No one knows when CSRC might thaw the market for new listings. So executives have been busy door-knocking deep inside the commission at its dual "public offering departments" – one that reviews IPO applications for the Shenzhen Stock Exchange's ChiNext growth board, the other for the Shanghai Stock Exchange A-share market.
They've also been busy wining, dining and warming up to members of CSRC's elite Public Offering Review Committee (PORC), which ultimately decides the fate of every IPO application that's survives the commission's lengthy company review process.
(Read More: China Lowers Threshold for Overseas IPOs)
In pursuit of warm relations, Caixin has learned, some IPO-hungry company executives have played along with rent-seeking CSRC officials. They've also paid intermediaries who charge enormous fees for access to key CSRC officials. Tens of millions of yuan may have traded hands in recent years.
Since taking office in October 2011, CSRC Chairman Guo Shuqing has tried to clean up the agency via a large-scale personnel shuffle. As part of the change, many public offering department and PORC officials have traded their positions with other CSRC staffers. But problems persist.
Unique among the world's securities market regulators, CSRC strictly controls new listings by thoroughly investigating financial conditions for each IPO applicant. But IPO approval power is concentrated inside the public offering departments, each of which assigns only two review staffers and two directors per application, and the PORC.
Ten application process steps and "11 key people can decide life or death for a public offering," said an executive at a private company that's applied for an IPO. The executive, like most sources for this story, spoke with Caixin on condition of anonymity.
Buying Votes
C'est La Vie is an upscale restaurant near CSRC's headquarters on Beijing's west side that serves shark's fin soup, abalone and other delicacies.
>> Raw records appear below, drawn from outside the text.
Relaxed surfaces of LaTiOSe2 (C2/m)

Miller indices refer to the conventional cell with roughly a = 11.8 Å, b = 3.9 Å, c = 8.6 Å, beta = 90.4°. A slab's termination, or an adsorbate's site, needn't be the most stable one. Unless it was free, the lattice is the bulk crystal's, which may come from another functional.

A (20-1) slab (12 La, 12 O, 24 Se and 12 Ti atoms), relaxed in r2SCAN with the first 20 atoms held:
60
Lattice="7.8844 0 0 -1.9717 10.344 0 0 0 29.4522" pbc="T T F"
Se 1.974 5.049 12.683
Se 5.916 5.049 12.683
Ti 0.001 6.813 13.163
Ti 3.943 6.813 13.163
Se 1.971 8.577 13.642
Se 5.913 8.577 13.642
Se 1.972 1.224 14.42
Se 5.915 1.224 14.42
La 0.001 3.628 14.825
La 3.943 3.628 14.825
O 0 6.166 15.008
O 3.942 6.166 15.008
Ti 0 0 15.594
Ti 3.942 0 15.594
O 1.97 4.178 16.18
O 5.912 4.178 16.18
La 1.97 6.716 16.363
La 5.912 6.716 16.363
Se -0.002 9.12 16.769
Se 3.94 9.12 16.769
Se 0.054 8.364 7.919
Se 3.894 8.367 7.921
Ti 5.919 9.993 8.635
Ti 1.973 9.962 8.656
Se 2.007 1.335 8.797
Se 5.88 1.334 8.799
Se 0.002 4.586 9.326
Se 3.95 4.594 9.324
La 1.974 6.866 10.03
La 5.917 6.903 10.011
O 1.972 9.424 10.362
O 5.916 9.436 10.358
Ti 1.978 3.34 10.517
Ti 5.908 3.349 10.519
O -0.002 7.466 11.368
O 3.947 7.467 11.369
La -0.006 10.084 11.628
La 3.95 10.084 11.626
Se 0.002 2.181 11.85
Se 3.944 2.182 11.861
Se -0.001 1.793 17.495
Se 3.941 1.798 17.497
Ti 1.957 3.52 17.965
Ti 5.923 3.521 17.966
Se -0.002 5.329 18.54
Se 3.939 5.341 18.542
La 1.965 0.383 19.726
La 5.915 0.385 19.723
O 1.962 2.901 19.791
O 5.916 2.903 19.794
Se 2.006 8.264 19.932
Se 5.881 8.266 19.927
Ti 3.939 6.741 20.701
Ti -0.002 6.762 20.709
O 0.004 1.119 20.818
O 3.933 1.101 20.814
La 3.936 3.348 20.993
La -0.003 3.371 21.005
Se 2.001 5.521 22.06
Se 5.868 5.524 22.057

A (100) slab (8 La, 8 O, 16 Se and 8 Ti atoms), relaxed in r2SCAN with the first 12 atoms held:
40
Lattice="7.8844 0 0 3.9384 8.5747 0 0 0 26.8891" pbc="T T F"
Se 5.908 8.233 12.173
Se 9.85 8.233 12.173
O 5.91 4.801 12.398
O 9.853 4.801 12.398
La 3.938 6.023 13.202
La 7.88 6.023 13.202
La 1.969 2.607 13.687
La 5.911 2.607 13.687
O 3.938 3.829 14.491
O 7.88 3.829 14.491
Se 3.94 0.397 14.716
Se 7.883 0.397 14.716
La 3.941 2.584 8.312
La 7.883 2.584 8.312
Se 1.97 0.265 8.613
Se 5.912 0.265 8.613
O 1.969 3.619 8.734
O 5.911 3.619 8.734
Se 3.937 5.976 9.965
Se 7.88 5.976 9.965
Ti 3.936 8.503 10.424
Ti 7.878 8.503 10.424
Ti 5.913 4.429 10.529
Ti 9.855 4.429 10.529
Se 3.941 2.506 11.193
Se 7.883 2.506 11.193
Se 5.907 6.124 15.696
Se 9.849 6.124 15.696
Ti 3.935 4.202 16.36
Ti 7.878 4.202 16.36
Ti 1.97 0.128 16.465
Ti 5.913 0.128 16.465
Se 1.969 2.654 16.924
Se 5.911 2.654 16.924
O 3.937 5.011 18.155
O 7.879 5.011 18.155
Se 3.936 8.365 18.276
Se 7.878 8.365 18.276
La 5.908 6.047 18.577
La 9.85 6.047 18.577

A (40-1) slab (16 La, 16 O, 32 Se and 16 Ti atoms), relaxed in r2SCAN with the first 26 atoms held:
80
Lattice="7.8844 0 0 1.9667 18.0728 0 0 0 27.4248" pbc="T T F"
O 1.966 12.292 11.76
O 5.909 12.292 11.76
Ti 3.938 8.11 12.321
Ti 7.881 8.11 12.321
O 1.968 3.929 12.881
O 5.91 3.929 12.881
La 1.969 1.435 13.387
La 5.911 1.435 13.387
Se 1.965 17.083 13.644
Se 5.907 17.083 13.644
Se 3.938 10.338 13.725
Se 7.88 10.338 13.725
Ti 1.965 12.166 13.712
Ti 5.908 12.166 13.712
Se 3.935 13.993 13.699
Se 7.877 13.993 13.699
Se 1.966 7.248 13.781
Se 5.908 7.248 13.781
La 3.938 4.823 14.038
La 7.88 4.823 14.038
O 3.938 2.33 14.544
O 7.88 2.33 14.544
Ti 3.935 16.221 15.104
Ti 7.877 16.221 15.104
O 1.965 12.039 15.664
O 5.907 12.039 15.664
Se 1.964 1.074 7.576
Se 5.906 1.074 7.576
La 3.934 3.341 8.246
La 7.876 3.341 8.246
O 1.963 4.096 9.044
O 5.905 4.096 9.044
Ti 3.959 0.213 9.219
Ti 7.9 0.213 9.219
O 3.939 13.631 10.294
O 7.881 13.631 10.294
Se 3.949 16.968 10.257
Se 7.891 16.969 10.259
Se 1.969 9.016 10.69
Se 5.911 9.016 10.69
La 3.939 11.416 10.813
La 7.881 11.416 10.813
Se 3.937 2.135 10.937
Se 7.879 2.135 10.937
Ti 1.967 4.23 10.999
Ti 5.91 4.23 10.999
Se 3.933 5.86 11.003
Se 7.876 5.86 11.003
La 1.969 14.649 11.142
La 5.911 14.649 11.142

A single tab can run up to 1,000 yuan per diner.
Even pricier than the meals, however, are the deals negotiated around the restaurant's tables when executives from IPO-applicant companies get a chance to treat one or more CSRC officials.
A separate expense for an applicant is what's paid to an intermediary agent whose job is to arrange get-togethers at C'est La Vie and similar venues. An agent in charge of a single night's meal can pocket more than 100,000 yuan.
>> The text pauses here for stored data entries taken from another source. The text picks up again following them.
Cd in place of one S atom (Cd13Cu6In6S23, charge -1, atomic moments summing to 0.5 μB), loosely relaxed in r2SCAN:
48
Lattice="2.8398 -8.5195 -5.758 2.8398 8.5195 -5.758 8.5195 -2.8398 5.758" pbc="T T T"
Cd 5.649 -2.794 -8.655
S 7.212 -4.152 -7.174
S 9.589 -1.242 -7.233
S 4.426 3.913 -7.208
S 4.127 -1.529 -7.096
Cd 7.329 1.845 -6.678
In 5.73 -5.604 -5.825
Cu 8.529 -2.781 -5.845
Cu 2.952 2.846 -5.769
In 5.679 5.542 -5.803
In 5.732 -0.089 -5.67
S 4.186 -4.11 -4.565
S 12.705 -1.523 -4.591
S 4.134 7.07 -4.593
S 7.206 -7.139 -4.525
S 9.88 -4.158 -4.508
S 7.174 -1.723 -4.292
S 4.061 1.414 -4.33
S 9.895 1.446 -4.318
S 7.182 4.231 -4.288
Cd 3.181 -6.049 -3.261
Cd 5.253 -8.161 -3.171
Cd 8.519 -5.649 -2.951
Cd 11.37 -2.845 -2.882
Cd 8.463 -0.113 -2.872
Cd 5.634 2.732 -2.901
Cd 5.603 -2.975 -2.795
Cd 2.781 -0.048 -2.767
Cd 11.477 2.684 -2.765
Cd 8.411 5.84 -2.758
S 9.967 -7.013 -1.368
S 9.982 4.293 -1.432
S 7.133 -4.314 -1.251
S 4.333 -1.405 -1.273
S 10.074 -1.317 -1.307
S 7.033 1.308 -1.326
S 1.313 1.386 -1.28
In 8.402 -8.494 -0.111
Cu 11.279 5.634 -0.078
Cu 11.261 -5.63 -0.026
In 8.604 -2.789 0.047
Cu 5.712 -0.047 0.015
In 8.528 2.831 -0.032
Cu 6.087 -5.302 0.469
S 10.045 1.344 1.271
S 9.984 -4.369 1.4
S 7.04 -1.357 1.372
Cd 8.552 0.036 2.866

Cd in place of one S atom (Cd13Cu6In6S23, charge -3, atomic moments summing to 0.6 μB), relaxed in r2SCAN:
48
Lattice="2.8398 -8.5195 -5.758 2.8398 8.5195 -5.758 8.5195 -2.8398 5.758" pbc="T T T"
Cu 5.693 0.004 -11.431
Cd 5.65 -2.839 -8.635
Cd 8.489 -0.169 -8.383
Cd 5.503 2.782 -8.332
S 7.113 -4.258 -7.083
S 4.087 -1.588 -7.135
S 9.921 -1.784 -6.993
S 3.943 4.316 -7.018
In 5.927 0.234 -6.407
In 11.283 -0.11 -5.759
In 5.653 5.647 -5.806
In 5.614 -5.734 -5.703
Cu 8.416 -2.951 -5.67
Cu 2.841 2.811 -5.652
S 7.155 -7.321 -4.56
S 4.035 -4.245 -4.502
S 7.076 -1.518 -4.501
S 4.225 1.425 -4.502
S 9.778 -4.318 -4.375
S 12.834 -1.491 -4.384
S 9.847 1.488 -4.416
S 7.154 4.178 -4.382
S 4.214 7.145 -4.408
Cd 5.603 -2.903 -3.029
Cd 8.428 -0.108 -2.984
Cd 8.333 -5.847 -2.884
Cd 11.344 -2.932 -2.917
Cd 2.929 0.04 -2.896
Cd 5.582 2.763 -2.906
Cd 5.069 -6.307 -1.624
S 4.361 -1.409 -1.365
S 10.095 -1.252 -1.411
S 7.058 1.331 -1.389
S 9.899 -7.064 -1.299
S 7.177 -4.137 -1.321
S 1.318 1.287 -1.339
S 10.011 4.352 -1.245
Cu 5.724 -0.034 -0.09
Cu 11.292 -5.695 -0.022
In 8.684 -2.691 0.005
In 8.482 2.819 0.006
Cu 6.158 -5.17 0.416
S 10.032 -4.313 1.343
S 7.052 -1.32 1.33
S 9.949 1.317 1.355
Cd 8.452 -5.588 2.841
Cd 5.746 -2.869 2.853
Cd 8.49 0.016 2.961
Relaxed structures: AgCuAl6

Biaxial strain was applied to AgCuAl6 in the (001) plane. Positive strain is tensile. The atoms and the rest of the lattice relaxed, so that the only stress is the imposed one.

AgCuAl6 (P4/mmm), -0.8% biaxial strain in the (001) plane, relaxed in LDA (VASP):
{"group": "P4/mmm", "cell": {"a": 5.519, "c": 3.969}, "sites": [["Ag", "1a", 0, 0, 0], ["Al", "2f", 0, 0.5, 0], ["Al", "4k", 0.257, 0.257, 0.5], ["Cu", "1c", 0.5, 0.5, 0]]}

AgCuAl6 (P4/mmm), +0.8% biaxial strain in the (001) plane, relaxed in LDA (VASP):
{"group": "P4/mmm", "cell": {"a": 5.608, "c": 3.915}, "sites": [["Ag", "1a", 0, 0, 0], ["Al", "2f", 0, 0.5, 0], ["Al", "4k", 0.258, 0.258, 0.5], ["Cu", "1c", 0.5, 0.5, 0]]}

AgCuAl6 (P4/mmm), +1.6% biaxial strain in the (001) plane, relaxed in LDA (VASP):
{"group": "P4/mmm", "cell": {"a": 5.652, "c": 3.89}, "sites": [["Ag", "1a", 0, 0, 0], ["Al", "2f", 0, 0.5, 0], ["Al", "4k", 0.2586, 0.2586, 0.5], ["Cu", "1c", 0.5, 0.5, 0]]}

AgCuAl6 (P4/mmm), +1.6% biaxial strain in the (001) plane, other dimensions held, relaxed in LDA (VASP):
{"group": "P4/mmm", "cell": {"a": 5.652, "c": 3.939}, "sites": [["Ag", "1a", 0, 0, 0], ["Al", "2f", 0, 0.5, 0], ["Al", "4k", 0.2582, 0.2582, 0.5], ["Cu", "1c", 0.5, 0.5, 0]]}
Relaxed structures from a DFT study of H on O's site in HfO2 (P42/nmc)

They can include metastable forms and reference structures, such as a clean host or a free molecule. Learned potentials proposed many of the starting structures, and made any amorphous part.

A periodic cell (HHf48O95, charge +3), relaxed in r2SCAN:
144
Lattice="0 -7.1528 10.4038 7.1528 -10.7293 0 7.1528 10.7293 0" pbc="T T T"
O 8.026 -2.666 0.198
O 4.242 0.809 0.21
O 11.682 0.885 0.224
O 4.622 -6.367 0.278
O 7.954 -6.077 0.259
O 11.793 -2.622 0.295
O 4.068 -2.549 0.3
O 8.014 0.855 0.264
O 4.326 4.391 0.284
O 7.984 4.367 0.264
O 8.045 7.891 0.309
Hf 4.432 -4.484 1.245
Hf 11.624 -4.492 1.279
Hf 8.033 -4.361 1.334
Hf 8.063 -0.914 1.303
Hf 11.587 -0.873 1.301
Hf 4.464 2.615 1.278
Hf 8.034 2.615 1.345
Hf 11.575 2.637 1.329
Hf 8.017 6.113 1.308
Hf 8.018 -7.802 1.353
Hf 4.536 -0.895 1.374
Hf 0.821 -1.133 1.462
O 6.204 -7.976 2.329
O 9.843 -8.038 2.31
O 6.242 -4.474 2.29
O 9.809 -4.521 2.291
O 2.63 -4.423 2.309
O 2.68 -0.901 2.268
O 6.304 -0.903 2.339
O 9.831 -0.901 2.312
O 6.23 2.636 2.3
O 9.817 2.671 2.341
O 6.271 6.27 2.335
O 13.319 -0.944 2.379
O 7.992 -9.85 2.596
O 4.401 -6.193 2.847
O 8.052 -2.692 2.845
O 8.033 -6.308 2.854
O 11.577 -2.759 2.884
O 4.495 -2.672 2.854
O 0.861 -2.604 2.936
O 4.471 0.856 2.851
O 8.047 0.903 2.9
O 11.601 0.908 2.865
O 8.029 4.444 2.896
O 4.492 4.495 2.859
Hf 6.254 -9.853 3.85
Hf 2.625 0.873 3.787
Hf 6.185 -6.275 3.858
Hf 9.865 -6.271 3.876
Hf 2.66 -6.243 3.937
Hf 2.71 -2.699 3.89
Hf 6.261 -2.682 3.903
Hf 9.827 -2.683 3.912
Hf 13.335 -2.693 3.932
Hf 6.254 0.911 3.931
Hf 9.824 0.907 3.946
Hf 6.237 4.487 3.919
O 6.244 -11.617 4.924
O 6.253 -8.068 4.884
O 9.82 -8.088 4.863
O 2.729 -4.459 4.922
O 6.234 -4.479 4.89
O 9.837 -4.474 4.904
O 2.648 -0.887 4.862
O 6.294 -0.895 4.926
O 9.785 -0.899 4.919
O 6.236 2.7 4.913
O 13.363 -4.479 4.959
O 9.823 2.693 4.953
O 8.033 -9.85 5.322
O 4.494 -6.272 5.433
O 8.055 -6.267 5.442
O 11.571 -6.269 5.445
O 4.448 -9.841 5.469
O 0.886 -2.71 5.502
O 8.033 -2.697 5.453
O 11.607 -2.66 5.481
O 4.483 -2.649 5.454
O 4.494 0.878 5.458
O 8.031 0.924 5.524
O 8.053 4.502 5.54
Hf 8.073 -11.628 6.43
Hf 8.066 -8.075 6.393
Hf 4.529 -4.46 6.441
Hf 8.058 -4.493 6.445
Hf 4.494 -8.054 6.471
Hf 11.62 -8.069 6.457
Hf 11.597 -4.48 6.461
Hf 4.505 -0.884 6.501
Hf 8.037 -0.917 6.467
Hf 11.652 -0.883 6.529
Hf 0.868 -4.448 6.572
Hf 8.07 2.698 6.555
O 6.305 -11.625 7.512
O 9.847 -11.626 7.487
O 6.301 -8.069 7.491
O 9.817 -8.043 7.475
O 2.733 -4.501 7.511
O 6.309 -4.351 7.474
O 9.812 -4.397 7.503
O 6.28 -0.797 7.534
O 9.815 -0.748 7.521
O 6.222 2.801 7.506
O 2.75 -7.921 7.554
O 13.351 -4.451 7.561
O 8.081 -9.845 7.971
O 4.603 -6.183 7.989
O 11.533 -6.205 8.017
O 8.058 -13.458 8.102
O 4.485 -9.823 8.08
O 8.046 -6.223 8.05
O 4.472 -2.663 8.076
O 8.064 -2.577 8.075
O 11.616 -2.607 8.084
O 4.491 0.95 8.081
O 0.884 -6.204 8.19
O 8.047 1.088 8.16
Hf 2.813 -6.118 8.931
Hf 6.319 -9.826 8.994
Hf 9.842 -9.821 9.021
Hf 13.3 -6.248 8.995
Hf 6.263 -13.412 9.141
Hf 2.697 -9.991 9.092
Hf 6.31 -6.32 9.082
Hf 9.805 -6.288 9.077
Hf 6.272 -2.751 9.068
Hf 9.836 -2.784 9.06
Hf 2.699 -2.642 9.114
Hf 6.258 0.858 9.159
H 1.211 -7.876 9.51
O 9.938 -11.555 10.091
O 6.032 -11.516 10.081
O 6.164 -8.082 10.128
O 9.865 -8.061 10.105
O 2.007 -7.758 10.073
O 2.392 -4.507 10.13
O 6.134 -4.549 10.093
O 9.848 -4.518 10.134
O 6.177 -0.976 10.117
O 9.897 -1.035 10.108
O 6.583 -15.335 10.153
O 6.53 2.802 10.16

A periodic cell (HHf48O95, charge +2, atomic moments summing to 0.7 μB), relaxed in r2SCAN:
144
Lattice="0 -7.1528 10.4038 7.1528 -10.7293 0 7.1528 10.7293 0" pbc="T T T"
O 4.125 0.786 0.15
O 8.037 -2.67 0.22
O 8.127 0.837 0.248
O 4.594 -6.347 0.294
O 7.931 -6.079 0.29
O 11.792 -2.658 0.324
O 4.066 -2.528 0.326
O 11.682 0.868 0.256
O 4.304 4.336 0.324
O 8.012 4.354 0.289
O 8.013 7.884 0.334
Hf 11.626 -4.555 1.306
Hf 4.43 -4.436 1.264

On top of that, sources said, a single CSRC official who plays a role in an application review can demand an illegal payoff in the 300,000-500,000 yuan range per IPO hopeful.
Company executives, intermediaries and executives working for the underwriters of proposed IPOs confirmed for Caixin the secretive process through which a company can basically buy CSRC's approval for an IPO.
Among those at the receiving end of the money train are members of PORC, which assigns seven of its 60 members to a single case. Members review public offering department reports and ultimately judge an IPO plan worthy of the market or not.
Most PORC staffers work full-time for CSRC, while the rest are hired from law and accounting firms to review applications as needed. At times, CSRC officials draft lawyers and/or accountants to serve on a PORC. Law and accounting firms are happy to accommodate because typically a link to PORC is a boon to their business.
In a normal year, a single PORC member can review up to 50 companies, said a source close to the process, adding that about 80 percent of the applications are approved.
Simple math points to the considerable financial advantages available to those PORC members who accept payoffs. The source said a single corrupt CSRC official can make about 10 million yuan a year.
"Of course, not every member accepts money," the source said. "Those who do (accept) don't take money from every company" because "security is the No. 1 concern."
A source at a securities firm's underwriting office said "all kinds of measures are used to give favors to" a rent-seeking PORC member who is tapped to vote on an IPO application. "It's an open secret."
Caixin contacted several PORC members. None would discuss these allegations of malfeasance.